Action item>
In one or two sentences, explain why the review comments on a study using DEM and S2 data call for information on the topography of the study area in section 2.1.

Extract to read>
******************************

General comments and suggestions for authors:
Since you are using DEM data in your study, it is important to provide information on the topography of the study area in section 2.1.
Please provide the preprocessing level of the S2 data in the text as well (L1C) besides Table 1. Why weren’t the L2A level S-2 products used instead? Why weren’t any atmospheric corrections applied to the S2 data?
What is the red box in the figure 1? In combination with figure 4 it gives the impression of a test area, where the methodology was tested and a broader area, where the methodology was applied. If this is the case, name your two study areas (eg “test area” and “study area”) so it can be clear from the beginning of the paper. Also, clearly name the areas in the legend of Figure 1. In regard to this, it must also be clearly stated in the text, from which study area the reference samples came from.
I believe Table 7 illegible to the reader. Perhaps this table could be turned into a graph, similar to Figure 6, with a separate graph for each class. Or maybe colors could be added to highlight the large values in the table.

******************************

Dataset content>
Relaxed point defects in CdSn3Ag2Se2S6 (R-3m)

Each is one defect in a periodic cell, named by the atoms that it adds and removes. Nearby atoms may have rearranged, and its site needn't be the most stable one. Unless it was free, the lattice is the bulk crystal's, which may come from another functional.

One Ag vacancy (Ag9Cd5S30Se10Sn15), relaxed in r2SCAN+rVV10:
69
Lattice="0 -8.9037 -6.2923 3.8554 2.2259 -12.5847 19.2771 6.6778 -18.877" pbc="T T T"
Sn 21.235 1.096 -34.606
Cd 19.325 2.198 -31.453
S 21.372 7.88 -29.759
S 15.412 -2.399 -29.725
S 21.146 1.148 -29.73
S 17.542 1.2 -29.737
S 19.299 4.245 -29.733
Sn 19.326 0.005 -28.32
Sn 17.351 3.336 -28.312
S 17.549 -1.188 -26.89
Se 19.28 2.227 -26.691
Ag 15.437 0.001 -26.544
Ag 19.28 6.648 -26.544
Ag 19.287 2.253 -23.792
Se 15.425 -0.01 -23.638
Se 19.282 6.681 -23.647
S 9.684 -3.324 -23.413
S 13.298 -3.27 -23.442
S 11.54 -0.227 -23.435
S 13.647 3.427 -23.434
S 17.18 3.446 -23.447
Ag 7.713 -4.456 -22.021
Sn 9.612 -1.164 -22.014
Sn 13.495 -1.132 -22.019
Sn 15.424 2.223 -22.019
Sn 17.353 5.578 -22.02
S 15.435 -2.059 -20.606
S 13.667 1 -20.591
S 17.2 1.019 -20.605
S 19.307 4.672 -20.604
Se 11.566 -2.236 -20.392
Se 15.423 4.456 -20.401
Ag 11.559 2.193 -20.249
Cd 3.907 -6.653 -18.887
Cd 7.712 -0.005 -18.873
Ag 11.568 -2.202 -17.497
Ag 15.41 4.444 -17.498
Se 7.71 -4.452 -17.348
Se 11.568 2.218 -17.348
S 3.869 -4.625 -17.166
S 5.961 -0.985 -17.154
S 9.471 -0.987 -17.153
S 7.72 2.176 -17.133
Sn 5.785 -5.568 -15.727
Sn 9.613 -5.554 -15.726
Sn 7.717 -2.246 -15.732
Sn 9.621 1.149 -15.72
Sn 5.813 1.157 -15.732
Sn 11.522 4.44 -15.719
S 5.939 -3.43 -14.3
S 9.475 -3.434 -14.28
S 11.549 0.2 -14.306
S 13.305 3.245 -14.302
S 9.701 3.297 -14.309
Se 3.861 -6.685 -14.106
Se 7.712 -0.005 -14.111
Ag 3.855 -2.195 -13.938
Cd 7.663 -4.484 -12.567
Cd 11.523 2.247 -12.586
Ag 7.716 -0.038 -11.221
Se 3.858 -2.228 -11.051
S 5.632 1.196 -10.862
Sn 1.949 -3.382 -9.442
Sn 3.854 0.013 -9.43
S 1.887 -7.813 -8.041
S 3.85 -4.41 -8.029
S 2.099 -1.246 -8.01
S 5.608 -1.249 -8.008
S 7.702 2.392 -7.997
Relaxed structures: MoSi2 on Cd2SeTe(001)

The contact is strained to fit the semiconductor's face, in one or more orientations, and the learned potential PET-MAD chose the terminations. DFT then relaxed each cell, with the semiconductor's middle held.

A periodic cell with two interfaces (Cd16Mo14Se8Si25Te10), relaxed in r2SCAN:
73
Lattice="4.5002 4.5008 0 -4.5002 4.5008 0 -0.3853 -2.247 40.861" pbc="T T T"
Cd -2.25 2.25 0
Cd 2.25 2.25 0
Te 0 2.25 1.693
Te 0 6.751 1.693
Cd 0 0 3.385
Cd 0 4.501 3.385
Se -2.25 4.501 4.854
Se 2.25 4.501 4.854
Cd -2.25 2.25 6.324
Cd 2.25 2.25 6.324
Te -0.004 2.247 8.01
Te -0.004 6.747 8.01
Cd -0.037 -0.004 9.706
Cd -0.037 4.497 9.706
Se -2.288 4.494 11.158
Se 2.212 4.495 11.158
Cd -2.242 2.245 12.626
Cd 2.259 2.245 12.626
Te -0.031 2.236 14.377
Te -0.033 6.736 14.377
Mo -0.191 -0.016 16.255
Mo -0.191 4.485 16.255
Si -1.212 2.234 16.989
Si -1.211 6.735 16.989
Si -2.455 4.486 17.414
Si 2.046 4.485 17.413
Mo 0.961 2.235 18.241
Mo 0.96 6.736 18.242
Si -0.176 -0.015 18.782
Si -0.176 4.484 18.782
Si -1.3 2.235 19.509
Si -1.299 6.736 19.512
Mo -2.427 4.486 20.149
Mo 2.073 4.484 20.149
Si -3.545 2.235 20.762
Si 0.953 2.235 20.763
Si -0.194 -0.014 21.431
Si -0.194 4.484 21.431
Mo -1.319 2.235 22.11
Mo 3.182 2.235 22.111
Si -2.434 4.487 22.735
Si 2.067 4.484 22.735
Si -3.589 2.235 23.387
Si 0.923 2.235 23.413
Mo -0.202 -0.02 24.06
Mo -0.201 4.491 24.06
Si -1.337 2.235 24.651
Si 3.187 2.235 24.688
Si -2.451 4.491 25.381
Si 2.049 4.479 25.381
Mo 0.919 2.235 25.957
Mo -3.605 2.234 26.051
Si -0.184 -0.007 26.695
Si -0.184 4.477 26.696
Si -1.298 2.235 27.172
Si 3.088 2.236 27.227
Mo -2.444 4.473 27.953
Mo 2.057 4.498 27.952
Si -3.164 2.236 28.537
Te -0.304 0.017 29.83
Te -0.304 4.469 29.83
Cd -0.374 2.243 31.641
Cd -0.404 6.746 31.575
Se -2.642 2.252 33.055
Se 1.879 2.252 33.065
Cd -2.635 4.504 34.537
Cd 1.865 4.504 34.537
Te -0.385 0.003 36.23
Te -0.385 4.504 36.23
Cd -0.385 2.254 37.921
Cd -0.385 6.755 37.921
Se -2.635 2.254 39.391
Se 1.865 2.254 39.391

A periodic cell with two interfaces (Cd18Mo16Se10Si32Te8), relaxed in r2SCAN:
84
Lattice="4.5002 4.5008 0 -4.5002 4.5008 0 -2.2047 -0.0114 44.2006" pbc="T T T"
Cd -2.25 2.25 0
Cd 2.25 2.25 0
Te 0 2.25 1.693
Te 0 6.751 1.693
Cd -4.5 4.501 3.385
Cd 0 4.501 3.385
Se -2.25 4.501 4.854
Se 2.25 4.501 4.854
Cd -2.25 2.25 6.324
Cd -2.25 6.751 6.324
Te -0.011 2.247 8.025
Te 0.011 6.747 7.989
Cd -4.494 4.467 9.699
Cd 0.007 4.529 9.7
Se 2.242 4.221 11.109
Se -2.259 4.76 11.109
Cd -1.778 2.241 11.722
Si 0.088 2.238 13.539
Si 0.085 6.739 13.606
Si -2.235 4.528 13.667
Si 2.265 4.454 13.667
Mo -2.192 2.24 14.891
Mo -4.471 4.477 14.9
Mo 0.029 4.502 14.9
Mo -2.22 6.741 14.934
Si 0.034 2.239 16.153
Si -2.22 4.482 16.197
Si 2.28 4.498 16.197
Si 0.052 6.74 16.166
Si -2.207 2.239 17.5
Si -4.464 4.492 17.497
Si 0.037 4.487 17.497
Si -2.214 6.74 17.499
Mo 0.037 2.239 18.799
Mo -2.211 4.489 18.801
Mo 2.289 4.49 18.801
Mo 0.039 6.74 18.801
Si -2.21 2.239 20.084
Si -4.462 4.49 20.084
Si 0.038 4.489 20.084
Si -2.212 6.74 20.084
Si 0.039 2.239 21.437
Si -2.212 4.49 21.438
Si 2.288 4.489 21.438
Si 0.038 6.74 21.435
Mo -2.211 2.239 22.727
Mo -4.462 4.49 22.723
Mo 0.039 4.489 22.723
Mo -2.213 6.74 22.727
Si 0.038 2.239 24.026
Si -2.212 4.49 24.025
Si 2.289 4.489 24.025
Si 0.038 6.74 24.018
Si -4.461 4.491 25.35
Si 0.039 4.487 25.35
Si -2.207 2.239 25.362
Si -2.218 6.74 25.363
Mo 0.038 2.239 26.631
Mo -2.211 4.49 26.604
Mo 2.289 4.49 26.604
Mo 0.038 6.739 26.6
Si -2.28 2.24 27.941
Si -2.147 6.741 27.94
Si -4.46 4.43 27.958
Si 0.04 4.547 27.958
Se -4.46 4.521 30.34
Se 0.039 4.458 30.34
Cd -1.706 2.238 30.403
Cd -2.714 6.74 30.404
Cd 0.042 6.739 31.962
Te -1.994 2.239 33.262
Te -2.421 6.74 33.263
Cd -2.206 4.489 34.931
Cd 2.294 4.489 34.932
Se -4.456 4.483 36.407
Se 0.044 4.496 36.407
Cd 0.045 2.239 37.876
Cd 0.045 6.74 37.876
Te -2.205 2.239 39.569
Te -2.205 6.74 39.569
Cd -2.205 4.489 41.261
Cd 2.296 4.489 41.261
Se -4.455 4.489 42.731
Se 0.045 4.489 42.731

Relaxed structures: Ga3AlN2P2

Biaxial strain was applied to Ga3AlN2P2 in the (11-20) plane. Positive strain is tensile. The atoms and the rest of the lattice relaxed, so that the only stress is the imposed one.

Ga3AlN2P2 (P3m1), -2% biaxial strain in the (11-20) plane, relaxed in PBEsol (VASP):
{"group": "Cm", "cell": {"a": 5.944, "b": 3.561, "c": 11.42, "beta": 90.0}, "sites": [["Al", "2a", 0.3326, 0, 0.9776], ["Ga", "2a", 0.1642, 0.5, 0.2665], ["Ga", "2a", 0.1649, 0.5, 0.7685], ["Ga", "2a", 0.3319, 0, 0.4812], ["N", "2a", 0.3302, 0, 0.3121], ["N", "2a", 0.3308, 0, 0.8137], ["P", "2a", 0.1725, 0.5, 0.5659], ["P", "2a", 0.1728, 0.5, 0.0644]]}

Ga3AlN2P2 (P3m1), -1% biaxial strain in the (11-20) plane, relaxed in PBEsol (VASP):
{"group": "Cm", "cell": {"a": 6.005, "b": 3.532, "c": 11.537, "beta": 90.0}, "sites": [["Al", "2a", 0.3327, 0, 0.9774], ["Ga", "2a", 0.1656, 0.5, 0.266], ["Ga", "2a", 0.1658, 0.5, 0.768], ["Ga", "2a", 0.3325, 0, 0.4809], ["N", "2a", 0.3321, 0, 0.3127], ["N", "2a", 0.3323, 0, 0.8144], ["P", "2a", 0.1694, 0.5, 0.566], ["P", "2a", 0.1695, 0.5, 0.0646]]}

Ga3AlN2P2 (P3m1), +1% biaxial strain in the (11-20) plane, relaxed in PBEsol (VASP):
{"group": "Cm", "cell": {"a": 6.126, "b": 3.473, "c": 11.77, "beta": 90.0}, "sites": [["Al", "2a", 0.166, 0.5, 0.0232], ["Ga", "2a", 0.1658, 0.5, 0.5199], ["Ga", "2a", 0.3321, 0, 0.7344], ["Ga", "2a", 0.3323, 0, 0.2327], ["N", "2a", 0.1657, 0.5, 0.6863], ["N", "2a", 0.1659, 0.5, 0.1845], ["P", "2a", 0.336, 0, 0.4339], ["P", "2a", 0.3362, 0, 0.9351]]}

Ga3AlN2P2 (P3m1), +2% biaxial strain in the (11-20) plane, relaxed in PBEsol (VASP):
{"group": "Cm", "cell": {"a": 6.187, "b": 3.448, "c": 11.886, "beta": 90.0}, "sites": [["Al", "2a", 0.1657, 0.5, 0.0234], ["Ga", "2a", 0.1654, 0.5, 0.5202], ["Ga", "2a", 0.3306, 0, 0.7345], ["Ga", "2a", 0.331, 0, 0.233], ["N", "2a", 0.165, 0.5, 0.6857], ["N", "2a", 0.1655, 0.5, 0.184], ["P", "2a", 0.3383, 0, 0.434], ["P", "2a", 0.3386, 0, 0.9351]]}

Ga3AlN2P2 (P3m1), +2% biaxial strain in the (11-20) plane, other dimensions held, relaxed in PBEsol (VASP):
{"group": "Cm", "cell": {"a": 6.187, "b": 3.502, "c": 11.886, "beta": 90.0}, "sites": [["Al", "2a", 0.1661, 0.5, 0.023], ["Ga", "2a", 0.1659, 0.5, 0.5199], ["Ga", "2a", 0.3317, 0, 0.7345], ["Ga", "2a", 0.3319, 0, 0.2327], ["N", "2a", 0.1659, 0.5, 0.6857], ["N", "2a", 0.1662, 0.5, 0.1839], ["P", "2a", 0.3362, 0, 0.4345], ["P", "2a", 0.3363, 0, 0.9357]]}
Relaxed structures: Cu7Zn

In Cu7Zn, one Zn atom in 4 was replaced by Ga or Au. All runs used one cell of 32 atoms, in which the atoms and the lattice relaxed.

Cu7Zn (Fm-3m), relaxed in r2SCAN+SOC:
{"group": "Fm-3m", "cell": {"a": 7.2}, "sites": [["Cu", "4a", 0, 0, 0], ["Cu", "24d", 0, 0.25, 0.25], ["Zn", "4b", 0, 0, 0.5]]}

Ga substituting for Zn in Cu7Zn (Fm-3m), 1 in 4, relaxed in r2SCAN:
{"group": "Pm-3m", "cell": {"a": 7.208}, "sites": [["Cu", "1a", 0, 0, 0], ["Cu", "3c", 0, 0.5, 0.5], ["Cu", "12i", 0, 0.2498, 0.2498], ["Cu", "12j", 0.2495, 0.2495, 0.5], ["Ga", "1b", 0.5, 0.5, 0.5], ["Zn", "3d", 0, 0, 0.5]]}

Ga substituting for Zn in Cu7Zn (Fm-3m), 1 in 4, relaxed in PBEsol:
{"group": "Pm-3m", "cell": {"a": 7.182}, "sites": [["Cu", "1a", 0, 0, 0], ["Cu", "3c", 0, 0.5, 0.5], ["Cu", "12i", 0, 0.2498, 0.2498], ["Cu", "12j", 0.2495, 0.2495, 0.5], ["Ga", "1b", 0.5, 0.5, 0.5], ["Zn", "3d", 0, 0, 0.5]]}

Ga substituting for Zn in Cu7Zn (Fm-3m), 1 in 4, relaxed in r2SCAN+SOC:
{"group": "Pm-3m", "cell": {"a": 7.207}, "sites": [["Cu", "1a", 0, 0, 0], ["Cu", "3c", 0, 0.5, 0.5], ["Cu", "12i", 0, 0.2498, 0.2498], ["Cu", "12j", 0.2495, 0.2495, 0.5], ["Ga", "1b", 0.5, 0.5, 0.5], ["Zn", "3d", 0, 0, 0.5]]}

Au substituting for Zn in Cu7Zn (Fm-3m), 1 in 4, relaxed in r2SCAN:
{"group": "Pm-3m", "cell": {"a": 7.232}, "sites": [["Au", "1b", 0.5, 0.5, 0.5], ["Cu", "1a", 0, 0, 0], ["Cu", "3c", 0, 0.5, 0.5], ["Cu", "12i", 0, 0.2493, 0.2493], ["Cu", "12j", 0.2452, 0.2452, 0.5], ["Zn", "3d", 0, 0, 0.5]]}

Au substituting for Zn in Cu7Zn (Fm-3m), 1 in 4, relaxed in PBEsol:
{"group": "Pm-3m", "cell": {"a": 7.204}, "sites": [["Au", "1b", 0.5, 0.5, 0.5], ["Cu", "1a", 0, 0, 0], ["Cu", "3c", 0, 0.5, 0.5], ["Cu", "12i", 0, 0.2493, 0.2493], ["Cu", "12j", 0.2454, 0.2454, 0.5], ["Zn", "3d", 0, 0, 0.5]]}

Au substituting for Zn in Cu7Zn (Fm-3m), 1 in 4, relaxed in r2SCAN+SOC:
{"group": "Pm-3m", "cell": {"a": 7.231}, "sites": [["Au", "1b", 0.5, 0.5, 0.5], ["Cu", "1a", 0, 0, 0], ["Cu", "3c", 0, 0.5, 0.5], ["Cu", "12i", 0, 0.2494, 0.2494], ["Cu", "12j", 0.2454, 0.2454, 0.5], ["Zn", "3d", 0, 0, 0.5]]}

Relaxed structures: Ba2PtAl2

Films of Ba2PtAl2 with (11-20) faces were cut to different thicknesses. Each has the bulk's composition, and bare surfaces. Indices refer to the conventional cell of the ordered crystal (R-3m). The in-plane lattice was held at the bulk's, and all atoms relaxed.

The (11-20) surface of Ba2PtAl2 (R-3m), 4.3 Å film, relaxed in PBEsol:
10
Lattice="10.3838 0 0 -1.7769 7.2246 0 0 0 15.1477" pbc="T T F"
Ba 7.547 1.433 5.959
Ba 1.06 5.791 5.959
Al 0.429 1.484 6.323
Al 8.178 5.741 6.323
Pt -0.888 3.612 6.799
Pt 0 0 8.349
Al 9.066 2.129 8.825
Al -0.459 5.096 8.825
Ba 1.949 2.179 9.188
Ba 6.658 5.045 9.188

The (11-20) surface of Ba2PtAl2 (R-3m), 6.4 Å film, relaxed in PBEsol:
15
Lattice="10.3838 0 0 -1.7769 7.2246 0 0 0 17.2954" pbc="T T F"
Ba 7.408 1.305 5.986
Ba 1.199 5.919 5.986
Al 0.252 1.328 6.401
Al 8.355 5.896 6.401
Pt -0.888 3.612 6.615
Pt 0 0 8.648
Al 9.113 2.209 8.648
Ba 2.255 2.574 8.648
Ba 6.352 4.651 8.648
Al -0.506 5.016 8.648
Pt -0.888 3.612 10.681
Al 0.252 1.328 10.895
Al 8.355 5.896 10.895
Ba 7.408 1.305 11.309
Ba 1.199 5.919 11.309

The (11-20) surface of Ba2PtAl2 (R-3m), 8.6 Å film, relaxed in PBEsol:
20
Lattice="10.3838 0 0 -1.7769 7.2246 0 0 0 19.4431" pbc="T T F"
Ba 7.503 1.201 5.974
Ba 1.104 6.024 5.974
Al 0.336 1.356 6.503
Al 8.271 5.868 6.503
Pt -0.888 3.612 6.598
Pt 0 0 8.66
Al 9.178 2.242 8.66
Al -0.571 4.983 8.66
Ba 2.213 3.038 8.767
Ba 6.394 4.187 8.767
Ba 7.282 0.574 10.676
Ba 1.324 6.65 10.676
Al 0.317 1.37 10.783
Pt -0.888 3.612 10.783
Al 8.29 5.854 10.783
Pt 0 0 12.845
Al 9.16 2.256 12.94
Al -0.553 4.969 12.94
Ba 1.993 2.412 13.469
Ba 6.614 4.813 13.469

******************************

Written response>
The study uses DEM data, which makes it important to provide information on the topography of the study area in that section.